### [About this exercise]
Only the lines holding "cell" are wanted here; copy each from the listing.

BEGIN Dataset

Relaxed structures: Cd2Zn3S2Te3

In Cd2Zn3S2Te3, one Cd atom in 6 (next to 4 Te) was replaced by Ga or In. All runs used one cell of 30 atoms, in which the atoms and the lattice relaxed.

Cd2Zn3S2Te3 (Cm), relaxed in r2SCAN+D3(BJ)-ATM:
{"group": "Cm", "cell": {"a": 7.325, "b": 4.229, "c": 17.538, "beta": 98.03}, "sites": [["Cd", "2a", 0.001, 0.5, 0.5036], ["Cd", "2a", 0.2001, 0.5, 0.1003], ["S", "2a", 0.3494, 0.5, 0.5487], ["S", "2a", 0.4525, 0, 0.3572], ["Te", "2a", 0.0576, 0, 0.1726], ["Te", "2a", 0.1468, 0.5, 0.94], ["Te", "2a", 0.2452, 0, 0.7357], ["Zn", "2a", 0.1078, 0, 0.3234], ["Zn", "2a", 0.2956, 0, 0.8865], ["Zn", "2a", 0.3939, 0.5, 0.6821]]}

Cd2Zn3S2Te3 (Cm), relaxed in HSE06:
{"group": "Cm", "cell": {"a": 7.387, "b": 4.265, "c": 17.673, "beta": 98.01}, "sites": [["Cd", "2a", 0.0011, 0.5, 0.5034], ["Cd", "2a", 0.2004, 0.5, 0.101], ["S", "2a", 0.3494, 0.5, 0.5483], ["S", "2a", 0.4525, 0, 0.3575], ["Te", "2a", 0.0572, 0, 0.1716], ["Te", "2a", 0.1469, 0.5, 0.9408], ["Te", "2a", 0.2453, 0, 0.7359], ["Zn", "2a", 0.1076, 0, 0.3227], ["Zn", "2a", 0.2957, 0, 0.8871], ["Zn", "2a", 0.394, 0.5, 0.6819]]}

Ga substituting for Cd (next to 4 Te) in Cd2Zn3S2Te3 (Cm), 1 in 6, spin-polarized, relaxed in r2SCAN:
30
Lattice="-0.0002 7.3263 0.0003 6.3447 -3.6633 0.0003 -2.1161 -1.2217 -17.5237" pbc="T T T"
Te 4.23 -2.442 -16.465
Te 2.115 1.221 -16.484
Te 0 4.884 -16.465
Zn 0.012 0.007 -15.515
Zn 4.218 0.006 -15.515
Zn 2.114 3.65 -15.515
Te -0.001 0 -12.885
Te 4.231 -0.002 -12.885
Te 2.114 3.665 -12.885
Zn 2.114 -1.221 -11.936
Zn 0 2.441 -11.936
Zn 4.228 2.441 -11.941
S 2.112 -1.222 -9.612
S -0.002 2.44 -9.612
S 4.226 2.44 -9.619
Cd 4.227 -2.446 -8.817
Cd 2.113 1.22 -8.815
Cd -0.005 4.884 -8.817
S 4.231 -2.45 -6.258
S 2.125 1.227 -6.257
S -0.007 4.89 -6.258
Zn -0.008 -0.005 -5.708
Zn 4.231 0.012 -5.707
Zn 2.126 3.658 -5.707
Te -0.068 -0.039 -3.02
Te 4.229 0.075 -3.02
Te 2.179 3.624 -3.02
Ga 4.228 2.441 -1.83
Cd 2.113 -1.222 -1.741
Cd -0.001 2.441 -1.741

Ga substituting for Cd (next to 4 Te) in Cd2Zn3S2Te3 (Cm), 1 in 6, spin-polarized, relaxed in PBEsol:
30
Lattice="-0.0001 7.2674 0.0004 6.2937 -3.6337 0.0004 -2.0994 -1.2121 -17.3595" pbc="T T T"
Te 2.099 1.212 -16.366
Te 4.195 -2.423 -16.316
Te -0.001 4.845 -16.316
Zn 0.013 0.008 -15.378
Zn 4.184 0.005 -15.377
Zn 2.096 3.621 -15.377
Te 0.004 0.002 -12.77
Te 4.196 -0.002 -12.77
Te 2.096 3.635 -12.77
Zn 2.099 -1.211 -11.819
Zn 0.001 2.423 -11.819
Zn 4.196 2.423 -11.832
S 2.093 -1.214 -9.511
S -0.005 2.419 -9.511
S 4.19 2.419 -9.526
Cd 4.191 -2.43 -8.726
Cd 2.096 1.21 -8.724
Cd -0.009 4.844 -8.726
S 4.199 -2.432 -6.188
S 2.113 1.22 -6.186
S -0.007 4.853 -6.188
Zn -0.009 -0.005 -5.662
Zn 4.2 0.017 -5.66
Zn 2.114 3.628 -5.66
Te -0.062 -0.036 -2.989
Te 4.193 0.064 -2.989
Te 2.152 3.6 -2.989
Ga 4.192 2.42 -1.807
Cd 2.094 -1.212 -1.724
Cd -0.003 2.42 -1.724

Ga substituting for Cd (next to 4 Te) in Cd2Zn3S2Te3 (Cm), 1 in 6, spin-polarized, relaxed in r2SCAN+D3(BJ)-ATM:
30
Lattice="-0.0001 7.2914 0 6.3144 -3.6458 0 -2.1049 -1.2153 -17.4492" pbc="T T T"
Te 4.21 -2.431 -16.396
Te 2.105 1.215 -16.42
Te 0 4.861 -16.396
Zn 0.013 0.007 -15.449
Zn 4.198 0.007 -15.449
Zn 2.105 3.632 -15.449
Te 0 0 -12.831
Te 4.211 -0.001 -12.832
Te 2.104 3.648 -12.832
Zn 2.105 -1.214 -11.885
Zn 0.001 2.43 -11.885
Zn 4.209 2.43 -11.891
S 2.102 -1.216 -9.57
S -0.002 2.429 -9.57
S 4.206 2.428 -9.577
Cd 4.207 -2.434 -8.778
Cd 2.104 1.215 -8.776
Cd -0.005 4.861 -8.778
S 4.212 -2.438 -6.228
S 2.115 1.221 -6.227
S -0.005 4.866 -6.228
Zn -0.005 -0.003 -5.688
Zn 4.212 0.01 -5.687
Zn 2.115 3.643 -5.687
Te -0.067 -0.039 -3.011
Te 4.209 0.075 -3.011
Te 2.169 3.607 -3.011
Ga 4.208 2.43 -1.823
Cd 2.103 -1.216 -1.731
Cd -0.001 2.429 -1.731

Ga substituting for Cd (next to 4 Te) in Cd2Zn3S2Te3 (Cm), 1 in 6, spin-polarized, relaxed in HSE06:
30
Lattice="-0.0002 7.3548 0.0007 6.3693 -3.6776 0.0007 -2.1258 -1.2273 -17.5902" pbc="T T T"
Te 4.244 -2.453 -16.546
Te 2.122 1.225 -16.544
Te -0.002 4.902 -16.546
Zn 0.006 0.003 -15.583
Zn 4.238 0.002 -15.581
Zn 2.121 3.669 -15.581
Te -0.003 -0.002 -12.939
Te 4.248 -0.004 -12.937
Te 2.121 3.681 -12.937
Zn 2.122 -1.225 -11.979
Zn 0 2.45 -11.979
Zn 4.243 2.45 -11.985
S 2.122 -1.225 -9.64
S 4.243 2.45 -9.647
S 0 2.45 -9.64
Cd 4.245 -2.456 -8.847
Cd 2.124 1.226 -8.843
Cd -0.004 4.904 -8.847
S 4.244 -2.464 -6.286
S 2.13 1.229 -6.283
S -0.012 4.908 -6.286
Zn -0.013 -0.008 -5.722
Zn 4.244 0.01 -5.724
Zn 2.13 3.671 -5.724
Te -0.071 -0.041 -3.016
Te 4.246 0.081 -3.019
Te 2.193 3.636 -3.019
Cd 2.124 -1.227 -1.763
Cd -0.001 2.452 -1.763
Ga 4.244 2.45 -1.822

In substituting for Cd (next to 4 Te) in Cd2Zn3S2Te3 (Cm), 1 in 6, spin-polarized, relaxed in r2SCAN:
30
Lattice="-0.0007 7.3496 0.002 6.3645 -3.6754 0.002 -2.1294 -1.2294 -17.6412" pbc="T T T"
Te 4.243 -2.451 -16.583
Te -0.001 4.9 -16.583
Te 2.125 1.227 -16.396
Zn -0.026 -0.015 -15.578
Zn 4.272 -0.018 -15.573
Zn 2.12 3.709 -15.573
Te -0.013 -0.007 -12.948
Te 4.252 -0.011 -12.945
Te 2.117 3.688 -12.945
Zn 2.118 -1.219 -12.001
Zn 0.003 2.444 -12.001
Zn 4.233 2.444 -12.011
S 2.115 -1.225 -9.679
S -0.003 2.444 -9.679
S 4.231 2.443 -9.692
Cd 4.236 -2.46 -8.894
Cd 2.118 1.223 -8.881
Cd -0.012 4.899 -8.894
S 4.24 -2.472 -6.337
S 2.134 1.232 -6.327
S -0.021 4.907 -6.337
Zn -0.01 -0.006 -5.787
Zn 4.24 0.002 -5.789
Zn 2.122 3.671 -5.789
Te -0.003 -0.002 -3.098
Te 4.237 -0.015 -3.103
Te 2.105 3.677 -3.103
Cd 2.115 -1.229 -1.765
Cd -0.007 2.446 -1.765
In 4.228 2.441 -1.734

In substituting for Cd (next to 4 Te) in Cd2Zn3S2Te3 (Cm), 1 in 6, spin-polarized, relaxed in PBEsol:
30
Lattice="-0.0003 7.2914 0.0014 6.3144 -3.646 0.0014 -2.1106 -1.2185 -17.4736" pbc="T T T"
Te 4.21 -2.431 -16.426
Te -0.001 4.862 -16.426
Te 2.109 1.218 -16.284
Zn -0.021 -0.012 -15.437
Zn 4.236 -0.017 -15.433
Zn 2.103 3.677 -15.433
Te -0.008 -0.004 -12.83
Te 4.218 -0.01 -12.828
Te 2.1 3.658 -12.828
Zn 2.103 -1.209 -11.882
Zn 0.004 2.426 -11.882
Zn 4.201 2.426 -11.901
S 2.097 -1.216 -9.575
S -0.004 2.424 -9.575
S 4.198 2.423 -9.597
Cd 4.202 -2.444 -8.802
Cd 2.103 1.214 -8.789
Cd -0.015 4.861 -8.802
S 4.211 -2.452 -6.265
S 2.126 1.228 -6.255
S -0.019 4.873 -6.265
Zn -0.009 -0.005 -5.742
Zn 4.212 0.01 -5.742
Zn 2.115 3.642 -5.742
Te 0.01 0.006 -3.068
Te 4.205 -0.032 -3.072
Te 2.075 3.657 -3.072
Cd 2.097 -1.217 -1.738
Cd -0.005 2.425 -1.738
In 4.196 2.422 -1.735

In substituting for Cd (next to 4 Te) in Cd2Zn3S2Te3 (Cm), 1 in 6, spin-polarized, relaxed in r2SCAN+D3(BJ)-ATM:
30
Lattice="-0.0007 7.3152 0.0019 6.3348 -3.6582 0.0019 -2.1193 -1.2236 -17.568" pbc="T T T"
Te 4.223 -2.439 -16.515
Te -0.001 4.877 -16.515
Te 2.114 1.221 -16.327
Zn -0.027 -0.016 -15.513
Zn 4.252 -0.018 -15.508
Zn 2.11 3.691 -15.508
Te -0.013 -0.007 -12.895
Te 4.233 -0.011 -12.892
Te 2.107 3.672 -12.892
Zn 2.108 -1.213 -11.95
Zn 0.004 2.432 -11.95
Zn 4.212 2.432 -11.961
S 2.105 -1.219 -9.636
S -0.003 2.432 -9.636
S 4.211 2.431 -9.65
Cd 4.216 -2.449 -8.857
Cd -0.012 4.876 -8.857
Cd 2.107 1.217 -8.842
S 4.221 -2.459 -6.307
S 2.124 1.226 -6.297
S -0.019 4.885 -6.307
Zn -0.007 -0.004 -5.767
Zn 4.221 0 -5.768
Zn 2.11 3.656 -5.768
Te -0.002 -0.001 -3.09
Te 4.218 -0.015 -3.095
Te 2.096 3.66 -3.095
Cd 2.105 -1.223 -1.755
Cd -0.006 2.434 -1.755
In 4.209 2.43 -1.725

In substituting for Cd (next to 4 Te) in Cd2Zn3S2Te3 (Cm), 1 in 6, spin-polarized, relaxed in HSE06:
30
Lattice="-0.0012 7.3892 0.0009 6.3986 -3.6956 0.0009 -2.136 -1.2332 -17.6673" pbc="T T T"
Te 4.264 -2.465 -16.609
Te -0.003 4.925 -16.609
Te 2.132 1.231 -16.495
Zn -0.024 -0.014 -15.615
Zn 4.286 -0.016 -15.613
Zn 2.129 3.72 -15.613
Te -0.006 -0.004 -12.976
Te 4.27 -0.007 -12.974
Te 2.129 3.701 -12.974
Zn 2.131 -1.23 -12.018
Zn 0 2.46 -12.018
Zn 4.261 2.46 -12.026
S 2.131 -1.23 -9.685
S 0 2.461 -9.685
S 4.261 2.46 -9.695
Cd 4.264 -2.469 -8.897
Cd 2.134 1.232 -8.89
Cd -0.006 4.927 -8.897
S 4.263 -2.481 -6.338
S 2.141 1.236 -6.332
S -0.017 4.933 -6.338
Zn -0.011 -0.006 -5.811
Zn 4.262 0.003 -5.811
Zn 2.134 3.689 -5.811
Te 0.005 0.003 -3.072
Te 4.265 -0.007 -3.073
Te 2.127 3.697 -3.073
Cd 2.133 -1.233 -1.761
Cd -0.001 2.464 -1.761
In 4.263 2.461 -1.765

END Dataset

### [Task answer]
In Cd2Zn3S2Te3, one Cd atom in 6 (next to 4 Te) was replaced by Ga or In. All runs used one cell of 30 atoms, in which the atoms and the lattice relaxed.
{"group": "Cm", "cell": {"a": 7.325, "b": 4.229, "c": 17.538, "beta": 98.03}, "sites": [["Cd", "2a", 0.001, 0.5, 0.5036], ["Cd", "2a", 0.2001, 0.5, 0.1003], ["S", "2a", 0.3494, 0.5, 0.5487], ["S", "2a", 0.4525, 0, 0.3572], ["Te", "2a", 0.0576, 0, 0.1726], ["Te", "2a", 0.1468, 0.5, 0.94], ["Te", "2a", 0.2452, 0, 0.7357], ["Zn", "2a", 0.1078, 0, 0.3234], ["Zn", "2a", 0.2956, 0, 0.8865], ["Zn", "2a", 0.3939, 0.5, 0.6821]]}
{"group": "Cm", "cell": {"a": 7.387, "b": 4.265, "c": 17.673, "beta": 98.01}, "sites": [["Cd", "2a", 0.0011, 0.5, 0.5034], ["Cd", "2a", 0.2004, 0.5, 0.101], ["S", "2a", 0.3494, 0.5, 0.5483], ["S", "2a", 0.4525, 0, 0.3575], ["Te", "2a", 0.0572, 0, 0.1716], ["Te", "2a", 0.1469, 0.5, 0.9408], ["Te", "2a", 0.2453, 0, 0.7359], ["Zn", "2a", 0.1076, 0, 0.3227], ["Zn", "2a", 0.2957, 0, 0.8871], ["Zn", "2a", 0.394, 0.5, 0.6819]]}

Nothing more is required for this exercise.